» Problem requirements:
Search the data for the string "uniaxial" and copy each line in which it appears.

» Input for this task:
FeNi5Pd2 [C2/m, No. 12] by HSE => calculated energy band gap 0.00 eV
Ru8V [I4/mmm, No. 139] by HSE03 => calculated energy band gap 0.00 eV
CsO4OsRb [I-4, No. 82] by HSEsol+SOC => calculated energy band gap 2.59 eV
HgPb2Sr4 [R-3m, No. 166], (0001) slab, 9.2 Å film by HSE => calculated energy band gap 0.45 eV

formula; space group; system; method; remark; result; experiment
PtICl(100) slab; P-1; -; r2SCAN+rVV10; -; surface energy 0.1 J/m²; -
MnSnI4 (manganese tin iodide); C2/m; -; DFT-HSE06; -; calculated least direct gap 2.78 eV; -
YNi2As2 (yttrium nickel arsenide); P4/nmm; -; DFT-r2SCAN; -; magnetic moment 0.0 μB per atom; -
Ag3PS4; Pmn2_1; -; an optimally tuned hybrid with spin-orbit coupling; -; calculated band gap 2.6 eV; band gap = 2.43 eV (powder, diffuse reflectance)
Mn-Fe compound Mn6Fe7; Cm; -; DFT-r2SCAN; -; magnetic moment 0.0 μB per atom; -
K2ZnBr3Cl; P21/m; -; DFT-HSE06; -; calculated least direct gap 5.08 eV; -
Sc-Zr-Sn compound ScZrSn; P4/nmm; -; DFT-r2SCAN; -; "elongation of the equilibrium shape 1; flatness of the equilibrium shape 1.645; share of the equilibrium shape on its main form of face 40 %; mean surface energy of the equilibrium shape 1.17 J/m²; formation energy of a 5 nm particle -0.387 eV per atom; sphericity of the equilibrium shape 0.87"; -
Sc5Sb3; P63/mcm; (10-10) surface; r2SCAN+rVV10; -; surface energy 1.1 J/m²; -
Y8NiAl7O24 (yttrium nickel aluminum oxide); P-1; -; r2SCAN0; -; calculated band gap 3.5 eV; -
Ba2SiSe4; P2_1/m; -; DD-r2SCANH with spin-orbit coupling; -; excess of the least direct gap over the band gap by DD-r2SCANH 0.00 eV; -
Fe-Pd compound Fe5Pd7; P4/mmm; (111) face; DFT-r2SCAN; -; surface energy 1.9 J/m²; -
Ca4IrO6 (calcium iridium oxide); R-3c; (11-20) face; DFT-r2SCAN; on (11−20), next to Ca and O; "barrier to splitting adsorbed H2 in r2SCAN 0.28 eV; barrier to splitting gaseous H2 in r2SCAN 0.161 eV; energy of H2's fragments side by side in r2SCAN -0.07 eV; transition-state energy for splitting H2 in r2SCAN 0.16 eV"; -
Rb3Au3I8; C2/c; -; r2SCAN+rVV10; -; "density 5.69 g/cm³; energy above competing phases 2 meV/atom; cohesive energy 2.59 eV/atom"; -
CuPtS2 (copper platinum sulfide); C2/m; -; DFT-r2SCAN; -; bulk modulus 69 GPa; -
Ag2MgSnTe4; I-4; -; r2SCAN+rVV10; -; "shear modulus 13 GPa; Young's modulus 34 GPa"; -
Pr-Pd-Sn compound PrPdSn; Pnma; -; DFT-r2SCAN; -; volume 24 Å³ per atom; volume = 23.26 Å³/atom (diffraction)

crystal	space group	theory	average Ag Bader charge [e]	average Mn Bader charge [e]	average S Bader charge [e]
AgMn₄S₈	F-43m, no. 216	r²SCAN	0.48	1.35	-0.74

DFT results

With r2SCAN, we obtain for Hf2AlNbN4 in I-4m2, tetragonal a mean atomic volume of 10.8 Å^3/atom.

Calculations on TiMoN in I41md with r2SCAN yield a lowest zone-center optical phonon frequency (negative if imaginary) of 118.8 cm^-1.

Simulation summary

Crystal & Space group & Method & Remark & Highest zone-center phonon frequency [cm⁻¹] \\
\hline
VNiSi & #216 & GGA-PBE & without LO-TO splitting & 322 \\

Simulation summary

According to PET-OMAD-S (machine-learned potential), Ti2SiO6 in C2 has an enthalpy of mixing ΔH_mix from the P3221 end members SiO2 and TiO2 of 4.939 meV/atom.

Compound & Symmetry & Case & measured & Theory & Remark & Result \\
\hline
BaAg2TiF8 (barium silver titanium fluoride) & P2/m, #10 & at 8 GPa & - & r2SCAN & - & theoretical smallest direct gap 2.027 eV \\
In6PSb5 & Pmm2 & - & - & PBEsol & - & volume 32.9 Å³ per atom \\
Pd5Ge & C2/m & - & - & HSE03 & - & volume 14.9 Å³ per atom \\
YSeF & P4/nmm, #129 & - & - & PBEsol & without LO-TO splitting & highest zone-center phonon frequency 308 cm⁻¹ \\
ordered Ba0.5Sr0.5ScS3 & Cm, #8 & - & - & r2SCAN & - & mean distance from the S site to its first shell of neighbours 2.704 Å \\
La2OS2 & P4/nmm & - & - & LDA & - & lowest optical phonon at the zone centre (negative if imaginary) -25.51 cm⁻¹ \\
Ti4RhAu7 intermetallic & C2/m, #12 & - & - & PBEsol & - & bulk modulus 170 GPa \\
Ga2S2Te & I4_1md, #109 & - & - & HSE06 & - & theoretical smallest direct gap 3.165 eV \\
Nb2ReZn & P4/mmm & - & - & PET-OMat-S (machine-learned potential) & - & volume 16.5 Å³ per atom \\
FeCo2PdN (iron cobalt palladium nitride) & P4/mmm, #123 & [110]–[001] shear strain: +1.12% & - & MACE-MPA-0 (machine-learned potential) & - & energy relative to the unstrained cell 0.416 meV/atom; shear stress 1.075 GPa \\
ordered MgSe0.25Te0.75 & R3m, #160 & - & - & GW (G0W0@r2SCAN) & - & theoretical smallest direct gap 3.492 eV \\
CoPt3 intermetallic & C2/m, #12 & biaxial ε∥ = +1.2%, (001) plane & unstrained Co0.25Pt0.75 (Pm-3m): saturation moment per atom 0.7 μB & LDA & - & net magnetic moment 0.69 μB per atom \\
triclinic AgAl3Cu3 (P1, triclinic) by PBEsol → mean density of states in a window of roughly ±0.4 eV centred on E_F 0.288 states/eV per atom, VRH shear modulus G 42.20 GPa, polycrystalline Young's modulus (Hill) 113.6 GPa, max. Γ phonon freq. (computed cell) 344.9 cm⁻¹, ΔH_mix relative to Ag4Al3 (R3) and Cu4Al3 (R3) 22.50 meV per atom, isotropic Poisson ratio (VRH) 0.346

DFT results

ZrTi2PbO6 (space group R32) / DFT (r2SCAN) / calculated band gap 0.00 eV
SmVC2 (space group P63/mmc) / DFT-PBE / cell parameter a 3.413 angstrom / unit-cell parameter c 10.14 angstrom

Simulation summary

Compound	Case	Method	Remark	Combined adsorption energy E_ads of both molecules in the pre-reaction complex (negative if favourable) [eV]
α-cristobalite SiO2(101) slab terminated by 4.9 single Si–OH groups per nm² of surface	etch step (*O)3TiF + HF(g) + H2O(g) → (*O)2TiF2···*OH + H2O(g) (HF adding across the Ti-O back bond, with H2O as the proton's relay; Ti in place of the reacting Si atom), periodic slab with a lateral area of 1.63 nm²	RPBE//r²SCAN+rVV10	not checked against measurements; a lower adsorbed state, with the proton already passed, may exist	-0.70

Calculated properties

formula & space group & system & functional & remark & ¹⁷O quadrupolar coupling constant C$_Q$ [MHz] & local spin population from Voronoi analysis [electrons] \\
\hline
monoclinic HfO2 & P21/c & interstitial H next to interstitial O, charge 0, spin 1/2, about C1 symmetry, nucleus: O with 3 Hf at 2.03 to 2.11 Å, 2.35 Å from the atom with the most spin & r²SCAN on HSE06 geometries & this charge is never the stable one & 0.97 & 0.086 \\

Calculated properties

| Formula | Space group | System | Method | Remark | Result | expt. |
|---|---|---|---|---|---|---|
| K$_{2}$Mg$_{2}$SbP | P4mm | 1 + 1 superlattice | PET-OMAD-S (machine-learned potential) | - | directionally averaged lattice thermal conductivity κ$_{L}$ at 300 K 1.833 W m⁻¹ K⁻¹; lattice thermal conductivity κ$_{⊥}$ (normal to c) at 300 K 2.294 W m⁻¹ K⁻¹; c-axis κ$_{lat}$ at 300 K 0.913 W m⁻¹ K⁻¹; directionally averaged lattice thermal conductivity at 300 K without isotope scattering 1.852 W m⁻¹ K⁻¹ | - |
| In$_{3}$NbTe$_{2}$ | I4/mmm | - | r²SCAN | - | E$_{f}$ 0.22 eV per atom | - |
| BaMg$_{2}$AsSb | P3m1 | - | PET-OMAD-S (machine-learned potential) | - | E$_{f}$ -0.84 eV per atom | - |
| NiAl$_{2}$S$_{4}$ | C2/m | - | rVV10 | - | directional harmonic mean hole mass ⟨1/m$_{h}$*⟩⁻¹ 1.062 m_0; G$_{H}$ 23.99 GPa; aggregate Young's modulus Y (VRH) 61.26 GPa; highest Γ-point phonon frequency of the simulation cell 545.0 cm^-1; maximum spin magnetic moment on a single atom 1.256 Bohr magnetons; isotropic Poisson ratio (VRH) 0.277 | - |
| β-As$_{2}$Te$_{3}$ | R$\bar{3}$m | -4.5% uniaxial strain along [0001] | r²SCAN+D3(BJ) | - | cell volume per atom 27.3 Å³/atom | unstrained As2Te3 (C2/m): volume 28.35 Å³/atom (300 K, diffraction) |
| Au5Cu | P-3m1 | - | optPBE-vdW | - | cell volume per atom 17.4 Å³/atom | - |
| GaCl | C2/m | - | MACE-MPA-0+D3(BJ) (machine-learned potential) | doubtful: it relaxed to a cell whose proportions differ from the given one's by over 8% | cell volume per atom 28.8 Å³/atom | - |
| AlSBr | C2/m | - | r²SCAN+D3(BJ) | - | theoretical electronic band gap 3.72 eV | - |
| NbV$_{5}$Ir$_{2}$ | P$\bar{4}$m2 | - | HSE | - | bulk modulus B 264 GPa | - |
| SrCo$_{2}$Sn$_{2}$ | I4/mmm | - | SevenNet-l3i5 (machine-learned potential) | - | E$_{f}$ -0.23 eV per atom | - |
| FrKTiCl$_{6}$ | F$\bar{4}$3m | - | DD-r²SCANH | - | theoretical direct band gap 5.231 eV | - |
| Ni2Al | Cmc21 | - | EAM (force field) | - | cell volume per atom 11.6 Å³/atom | - |
| Ta$_{2}$CrTiMn$_{2}$ | C2/m | - | GGA-PBEsol | - | bulk modulus B 227 GPa | - |
| Sc$_{3}$Sb$_{2}$Se | Immm | -3.6% uniaxial strain along [100], other dimensions held | GGA-PBEsol | without LO-TO splitting | highest Γ-point phonon frequency 268 cm^-1 | - |
| Y2ZrAg3 | P-3m1 | - | GGA-PBEsol | without LO-TO splitting | highest Γ-point phonon frequency 154 cm^-1 | - |
| ZrNbMoN$_{3}$ | P$\bar{3}$m1 | - | r²SCAN | - | theoretical electronic band gap 0.00 eV | - |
Simulation summary

| formula | space group | theory | density of states within about 0.2 eV of the Fermi level [states/eV per atom] |
|---|---|---|---|
| Al4Ga3Ba | P4/mmm | HSE06 | 0.197 |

When Heusler InAg2Li is calculated with PBEsol + Boltzmann transport with electron-phonon scattering (remark: the same calculation in r2SCAN missed its lab check), the phonon-limited resistivity at 295 K is 6.87 μΩ cm and the electron mean free path at 295 K, as ρλ over the phonon-limited resistivity is 13.6 nm.
We ran DFT (r2SCAN) on a Ga atom (bonded to 4 O; 3.47 Å from the defect) at an O vacancy holding one H (charge +1; as H on metal; the missing O was bonded to 2 Ga and 1 Zn; nearest metals Ga at 1.9 Å, Zn at 2.7 Å, Ga at 3.1 Å, Zn at 3.2 Å and Ga at 3.3 Å) in underdense amorphous InGaZnO4 of density 5.24 g/cm³ (remark: such values missed their lab check; a learned potential made the glass; the sign means little, as η is near 1) and found that its quadrupole coupling C_Q of ⁷¹Ga is -20.5 MHz and its field-gradient asymmetry η is 0.92.
When a free-standing (100)-oriented anatase TiO2 film (I41/amd, 8 cation layers thick) (2×1 supercell, 4 H2O adsorbed on each surface per 72 Å² cell) is calculated with r2SCAN+rVV10 (remark: the same calculation in HSE06 missed its lab check; sensitive to the arrangement of H; the k-mesh can miss a band edge), the ionisation energy (from the bulk band edge, mean of both faces) is 6.69 eV.
We ran transition-state theory on rev-vdW-DF2//r2SCAN+rVV10 on WF6 adsorbed on a full inhibitor layer of acetylacetone (enol) (bound by Hacac → C5H7O2* + ½ H2; 3.4 per nm²), less one molecule per cell, on bare TiN(100) (1.78 nm² cell, gas at 10 Pa) (remark: not checked against measurements; it binds more strongly between the inhibitors; its electronic state is in doubt; the adsorbed precursor is ionized, so this holds only at about one per cell; with estimated vibrations) and found that its log10 of the equilibrium fractional coverage by the intact molecule, ignoring reactions (400 °C) is -4.9.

» Solution below:
| β-As$_{2}$Te$_{3}$ | R$\bar{3}$m | -4.5% uniaxial strain along [0001] | r²SCAN+D3(BJ) | - | cell volume per atom 27.3 Å³/atom | unstrained As2Te3 (C2/m): volume 28.35 Å³/atom (300 K, diffraction) |
| Sc$_{3}$Sb$_{2}$Se | Immm | -3.6% uniaxial strain along [100], other dimensions held | GGA-PBEsol | without LO-TO splitting | highest Γ-point phonon frequency 268 cm^-1 | - |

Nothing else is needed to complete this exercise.